Class FetchItemQueues


  • public class FetchItemQueues
    extends Object
    A collection of queues that keeps track of the total number of items, and provides items eligible for fetching from any queue.
    • Constructor Detail

      • FetchItemQueues

        public FetchItemQueues​(Configuration conf)
    • Method Detail

      • checkQueueMode

        protected static String checkQueueMode​(String queueMode)
        Check whether queue mode is valid, fall-back to default mode if not.
        Parameters:
        queueMode - queue mode to check
        Returns:
        valid queue mode or default
      • getTotalSize

        public int getTotalSize()
      • getQueueCount

        public int getQueueCount()
      • getQueueCountMaxExceptions

        public int getQueueCountMaxExceptions()
      • addFetchItem

        public org.apache.nutch.fetcher.FetchItemQueues.QueuingStatus addFetchItem​(Text url,
                                                                                   CrawlDatum datum)
      • addFetchItem

        public org.apache.nutch.fetcher.FetchItemQueues.QueuingStatus addFetchItem​(FetchItem it)
      • finishFetchItem

        public void finishFetchItem​(FetchItem it)
      • finishFetchItem

        public void finishFetchItem​(FetchItem it,
                                    boolean asap)
      • getFetchItem

        public FetchItem getFetchItem()
      • timelimitExceeded

        public boolean timelimitExceeded()
        Returns:
        true if the fetcher timelimit is defined and has been exceeded (fetcher.timelimit.mins minutes after fetching started)
      • checkTimelimit

        public int checkTimelimit()
      • emptyQueues

        public int emptyQueues()
      • checkExceptionThreshold

        public int checkExceptionThreshold​(String queueid,
                                           int maxExceptions,
                                           long delay)
        Increment the exception counter of a queue in case of an exception e.g. timeout; when higher than a given threshold simply empty the queue.
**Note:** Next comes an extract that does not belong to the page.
have both values, where the mark was 5 of 6. No single step's measured barrier was found. RPBE has no dispersion term, so can put a state that dispersion binds, as it does a large adsorbed molecule, far too high. The methods' agreement is therefore also counted without it. A search with twice the effort and another seed led DFT to a highest saddle or a product over 0.1 eV lower in 8 of 28 repeated cases (by up to 1.19 eV), and to another sort of outcome in 3. On bare oxides alone, it found a lower one in 4 of 7. Bound states in which the gas has reacted weren't searched for, so a largest rise can be too low. In 20 of 246 exchanges DFT happened on a deeper bound state that raises it by 0.1 to 0.6 eV (5 to 56% of the higher value)."], "members": [{"member": "HCl", "note": "F* + HCl → Cl* + HF.", "r²SCAN+rVV10": 0.27, "HSE06-D3(BJ)": 0.18, "rev-vdW-DF2": 0.28, "RPBE": 0.37, "ωB97M-V": 0.24}, {"member": "TiCl₄", "note": "F* + TiCl₄ → Cl* + TiFCl₃. Its own record lists a doubt.", "r²SCAN+rVV10": 0.06, "HSE06-D3(BJ)": 0.04, "rev-vdW-DF2": 0.08, "RPBE": 0.14, "ωB97M-V": 0.0}], "agreement": {"margin": 0.03, "all methods but RPBE": {"on_each_member's_sign": {"agree": 1, "disagree": 0, "too_close_to_tell": 1}, "on_each_pair's_order": {"agree": 1, "disagree": 0}}, "all methods": {"on_each_member's_sign": {"agree": 1, "disagree": 0, "too_close_to_tell": 1}, "on_each_pair's_order": {"agree": 1, "disagree": 0}}, "HSE06-D3(BJ) against r²SCAN+rVV10": {"on_each_member's_sign": {"agree": 2, "disagree": 0}, "on_each_pair's_order": {"agree": 1, "disagree": 0}, "mean_difference": -0.055, "mean_absolute_difference_as_percent_of_the_mean_size": 33.3, "mean_absolute_difference_in_changes_between_members_as_percent_of_their_mean_size": 33.3}, "rev-vdW-DF2 against r²SCAN+rVV10": {"on_each_member's_sign": {"agree": 2, "disagree": 0}, "on_each_pair's_order": {"agree": 1, "disagree": 0}, "mean_difference": 0.015, "mean_absolute_difference_as_percent_of_the_mean_size": 9.1, "mean_absolute_difference_in_changes_between_members_as_percent_of_their_mean_size": 4.8}, "ωB97M-V against r²SCAN+rVV10": {"on_each_member's_sign": {"agree": 1, "disagree": 0, "too_close_to_tell": 1}, "on_each_pair's_order": {"agree": 1, "disagree": 0}, "mean_difference": -0.045, "mean_absolute_difference_as_percent_of_the_mean_size": 27.3, "mean_absolute_difference_in_changes_between_members_as_percent_of_their_mean_size": 14.3}, "RPBE against r²SCAN+rVV10": {"on_each_member's_sign": {"agree": 2, "disagree": 0}, "on_each_pair's_order": {"agree": 1, "disagree": 0}, "mean_difference": 0.09, "mean_absolute_difference_as_percent_of_the_mean_size": 54.5, "mean_absolute_difference_in_changes_between_members_as_percent_of_their_mean_size": 9.5}}}]}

The next fetch is delayed if specified by the param delay or configured by the property fetcher.exceptions.per.queue.delay.
        Parameters:
        queueid - a queue identifier to locate and check
        maxExceptions - custom-defined number of max. exceptions - if negative the value of the property fetcher.max.exceptions.per.queue is used.
        delay - a custom-defined time span in milliseconds to delay the next fetch in addition to the delay defined for the given queue. If a negative value is passed the delay is chosen by fetcher.exceptions.per.queue.delay
        Returns:
        number of purged items
      • checkExceptionThreshold

        public int checkExceptionThreshold​(String queueid)
        Increment the exception counter of a queue in case of an exception e.g. timeout; when higher than a given threshold simply empty the queue.
        Parameters:
        queueid - queue identifier to locate and check
        Returns:
        number of purged items
        See Also:
        checkExceptionThreshold(String, int, long)
      • redirectIsQueuedRecently

        public boolean redirectIsQueuedRecently​(Text redirUrl)
        Parameters:
        redirUrl - redirect target
        Returns:
        true if redirects are deduplicated and redirUrl has been queued recently
      • dump

        public void dump()